I'm having a little problem coming up with an architecture for tag driven software I'm designing.
What I want to do is store plain text in database, which is liked to an owner and other entities. The plain text is filled with tags just like Twitters hashtags and should be searchable/indexable. That can be done application side and as a result I'm gonna have tons of small chunks of data that need to be processed for business intelligens.
No one is gonna ready the plain text it's only about the analysis which doesn't need to be consistent and can be run asynchron.
I know that Twitter uses several databases: Gizzard and Cassandra for tweets and FlockDb for relations.

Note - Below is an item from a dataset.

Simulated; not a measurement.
{"formula": "C6H16N2O6", "space_group": "P2_1", "property": "Bader charges", "method": {"name": "r²SCAN+rVV10, with Bader's analysis of the density", "program": "our DFT code", "known_error": "In our tests on over 100 crystals, our DFT code's and VASP's mean charges of an element differed by 0.01 e in the median, and by about 0.3 e at most, in perchlorates, where our DFT code's match a calculation with all the electrons."}, "notes": ["Sites are numbered by element in the order of the structure's list, and are given only where an element's atoms differ by 0.05 e or more.", "A Bader charge is not an oxidation state: in a salt it's usually smaller, and in an alloy it also counts how the atoms share the space.", "Our own script averages the atoms' charges, and gives any maximum of the density on a bond between two like atoms of a non-metal or metalloid to those atoms.", "The remaining notes are on the crystal's structure and ground state.", "In a crystal of molecules, the gap in r²SCAN+rVV10 was typically 35 to 45% narrower than by G₀W₀ in our tests."], "structure": {"cell": {"a": 5.578, "b": 12.987, "c": 6.822, "beta": 103.89}, "sites": [["C", "2a", 0.111, 0, 0.2713], ["C", "2a", 0.112, 0.5512, 0.6834], ["C", "2a", 0.1039, 0.321, 0.2721], ["C", "2a", 0.2961, 0.7195, 0.2569], ["C", "2a", 0.2814, 0.2565, 0.1741], ["C", "2a", 0.3281, 0.8354, 0.2774], ["H", "2a", 0.0194, 0.8603, 0.3882], ["H", "2a", 0.0375, 0.3619, 0.865], ["H", "2a", 0.0646, 0.6318, 0.6456], ["H", "2a", 0.1395, 0.025, 0.1261], ["H", "2a", 0.1554, 0.5146, 0.5503], ["H", "2a", 0.1879, 0.6976, 0.1075], ["H", "2a", 0.2085, 0.6893, 0.3715], ["H", "2a", 0.2746, 0.019, 0.389], ["H", "2a", 0.29, 0.9333, 0.7764], ["H", "2a", 0.4068, 0.8664, 0.1582], ["H", "2a", 0.348, 0.1972, 0.5751], ["H", "2a", 0.3754, 0.2017, 0.8264], ["H", "2a", 0.4489, 0.8548, 0.4238], ["H", "2a", 0.4342, 0.5981, 0.8258], ["H", "2a", 0.441, 0.4616, 0.1114], ["H", "2a", 0.4594, 0.0929, 0.7211], ["O", "2a", 0.0277, 0.8873, 0.8352], ["O", "2a", 0.1067, 0.2984, 0.4522], ["O", "2a", 0.2651, 0.2726, 0.9892], ["O", "2a", 0.318, 0.5456, 0.8529], ["O", "2a", 0.4196, 0.1927, 0.2831], ["O", "2a", 0.4475, 0.9609, 0.7552], ["N", "2a", 0.0882, 0.8863, 0.2659], ["N", "2a", 0.4555, 0.1732, 0.7132]], "relaxed_in": "r²SCAN+rVV10", "starting_structure": "a measured one from the Crystallography Open Database"}, "values": {"mean_charges_e": {"C": 0.82, "H": 0.31, "O": -1.26, "N": -1.18}, "charges_of_unlike_sites_e": {"C1": 0.31, "C2": 0.52, "C3": 1.75, "C4": 0.32, "C5": 1.74, "C6": 0.31, "H1": 0.52, "H2": 0.52, "H3": 0.05, "H4": 0.07, "H5": 0.02, "H6": 0.07, "H7": 0.06, "H8": 0.07, "H9": 0.64, "H10": 0.08, "H11": 0.51, "H12": 0.52, "H13": 0.08, "H14": 0.63, "H15": 0.61, "H16": 0.52, "O1": -1.27, "O2": -1.28, "O3": -1.28, "O4": -1.2, "O5": -1.27, "O6": -1.25}, "mean_basin_volumes_Å3": {"C": 6.7, "H": 4.2, "O": 17.2, "N": 11.8}}, "ground_state": {"method": "r²SCAN+rVV10", "program": "our DFT code", "energy_above_hull_meV_per_atom": 116, "magnetic_order": "none"}, "notes_on_the_results": {"notes": ["The basins leave out 3% of the cell, where the density is under 0.001 electrons per bohr³."]}, "run_times": {"this_property": ["Our DFT code, r²SCAN+rVV10 single point with Bader charges (60 atoms, 80 k-points): 31 s on 16 vCPUs (AMD EPYC)."]}}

I don't feel like using a hybrid to accomplish relations and I don't want to build the next social network either. What I need to do though is analytics over all tags in relation to other entities.
How can I solve the hash tag problem, or how can I process the text to make it work?

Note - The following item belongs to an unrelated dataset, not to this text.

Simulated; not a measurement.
{"formula": "Ni3Sn4", "space_group": "C2/m", "property": "the elastic constants, and the bulk, shear and Young's moduli", "method": {"name": "small strains, starting from the crystal as relaxed in BEEF-vdW", "program": "VASP 6.6.1", "run_in": "BEEF-vdW", "as_run": ["VASP strained the relaxed crystal, in BEEF-vdW."], "in_general": "The cell is strained slightly along each independent direction, its atoms are relaxed, and the elastic constants are read from the stresses, in the ground state's own method and magnetic order. The moduli are Hill's means for a dense polycrystal at 0 K. They say how a perfect crystal gives at first, and nothing of when it yields or breaks. Our DFT code, VASP or ABINIT gives the forces and stresses, and our own scripts fit the constants to them. Outside our DFT code they also relax the atoms, and they correct VASP's stress for its cutoff."}, "notes": ["VASP strained the relaxed crystal, in BEEF-vdW."], "values": {"bulk_modulus_in_GPa": 90, "shear_modulus_in_GPa": 45, "Young's_modulus_in_GPa": 115}, "structure": {"cell": {"a": 12.388, "b": 4.133, "c": 5.305, "beta": 105.25}, "sites": [["Ni", "2a", 0, 0, 0], ["Ni", "4i", 0.2164, 0, 0.3358], ["Sn", "4i", 0.1716, 0, 0.8117], ["Sn", "4i", 0.4274, 0, 0.6865]], "relaxed_in": "BEEF-vdW", "starting_structure": "a measured one from the Crystallography Open Database"}, "notes_on_the_results": {"notes": ["Elastic constants in GPa (atoms relaxed under strains of about 2%, x along a and y in the plane of a and b): C₁₁ = 160, C₁₂ = 57.9, C₁₃ = 54.0, C₂₂ = 138, C₂₃ = 72.2, C₃₃ = 149, C₄₄ = 56.2, C₅₅ = 45.3, C₆₆ = 41.7, C₁₅ = −20.2, C₂₅ = 5.6, C₃₅ = −4.8, C₄₆ = 8.3.", "A polycrystal, by Hill's mean: bulk modulus 90.1 GPa, shear modulus 44.5 GPa, Young's modulus 115 GPa, Poisson's ratio 0.29."]}, "run_times": {"this_calculation": ["The learned potential PET-OMat, finite-difference Hessian to precondition DFT's relaxation, 8 runs (7 atoms): 6 to 8 s each on 4 vCPUs (AMD EPYC), summing to 56 s.", "VASP, BEEF-vdW relaxation in a fixed cell for the elastic constants, 8 runs (7 atoms, 3,328 k-points): from 60 min (3 steps) to 5.2 h (5 steps) on 16 vCPUs (AMD EPYC), summing to 20 h.", "Together these used 320 vCPU-hours."]}}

I'm really searching for a nice solution not just any solution. I really know how to create a schema for SQL.
Thanks for helping me through that database jungle.
Here is a fairly standard way for representing tags in the database:
The application parses the RAW_TEXT, for each identified tag checks if it's already in TAG and inserts it there if it isn't. Then it just connects the post with the tags extracted from it, by inserting into TAG_POST.

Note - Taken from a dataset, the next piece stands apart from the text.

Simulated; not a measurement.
{"formula": "CuAuBi", "space_group": "P-3m1", "property": "Bader charges", "method": {"name": "r²SCAN+rVV10, with Bader's analysis of the density", "program": "our DFT code", "known_error": "In our tests on over 100 crystals, our DFT code's and VASP's mean charges of an element differed by 0.01 e in the median, and by about 0.3 e at most, in perchlorates, where our DFT code's match a calculation with all the electrons."}, "notes": ["A Bader charge is not an oxidation state: in a salt it's usually smaller, and in an alloy it also counts how the atoms share the space.", "Our own script averages the atoms' charges, and gives any maximum of the density on a bond between two like atoms of a non-metal or metalloid to those atoms.", "Electrons between the atoms, as in an electride, count as an atom's unless the density has a maximum there.", "The values leave out spin–orbit coupling."], "values": {"mean_charges_e": {"Cu": 0.2, "Au": -0.59, "Bi": 0.4}, "mean_basin_volumes_Å3": {"Cu": 11.8, "Au": 21.6, "Bi": 28.5}}, "structure": {"cell": {"a": 4.09, "c": 8.537}, "sites": [["Cu", "2d", "1/3", "2/3", 0.0161], ["Au", "2c", 0, 0, 0.1651], ["Bi", "2d", "1/3", "2/3", 0.6495]], "relaxed_in": "r²SCAN+rVV10", "starting_structure": "a calculated one from the Alexandria database"}, "ground_state": {"method": "r²SCAN+rVV10", "program": "our DFT code", "energy_above_hull_meV_per_atom": 84, "magnetic_order": "none"}, "run_times": {"this_property": ["Our DFT code, r²SCAN+rVV10 single point with Bader charges (6 atoms, 882 k-points): 22 s on 4 vCPUs (AMD EPYC)."]}}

Note the order of fields in the composite primary key of TAG_POST - having TAG_ID at the leading edge facilitates efficient searching for posts of a given tag. If you want to get tags of a given post, flip the order. If you want both, create a composite index in the opposite order from the PK.
If your DBMS supports clustering, TAG_POST would be a good candidate for it.
If your DBMS supports leading-edge index compression (Oracle), consider simply doing this:
A compressed index will store many repetitions of the same TAG_NAME efficiently, so there is no need to "outsource" it to another table just to save space.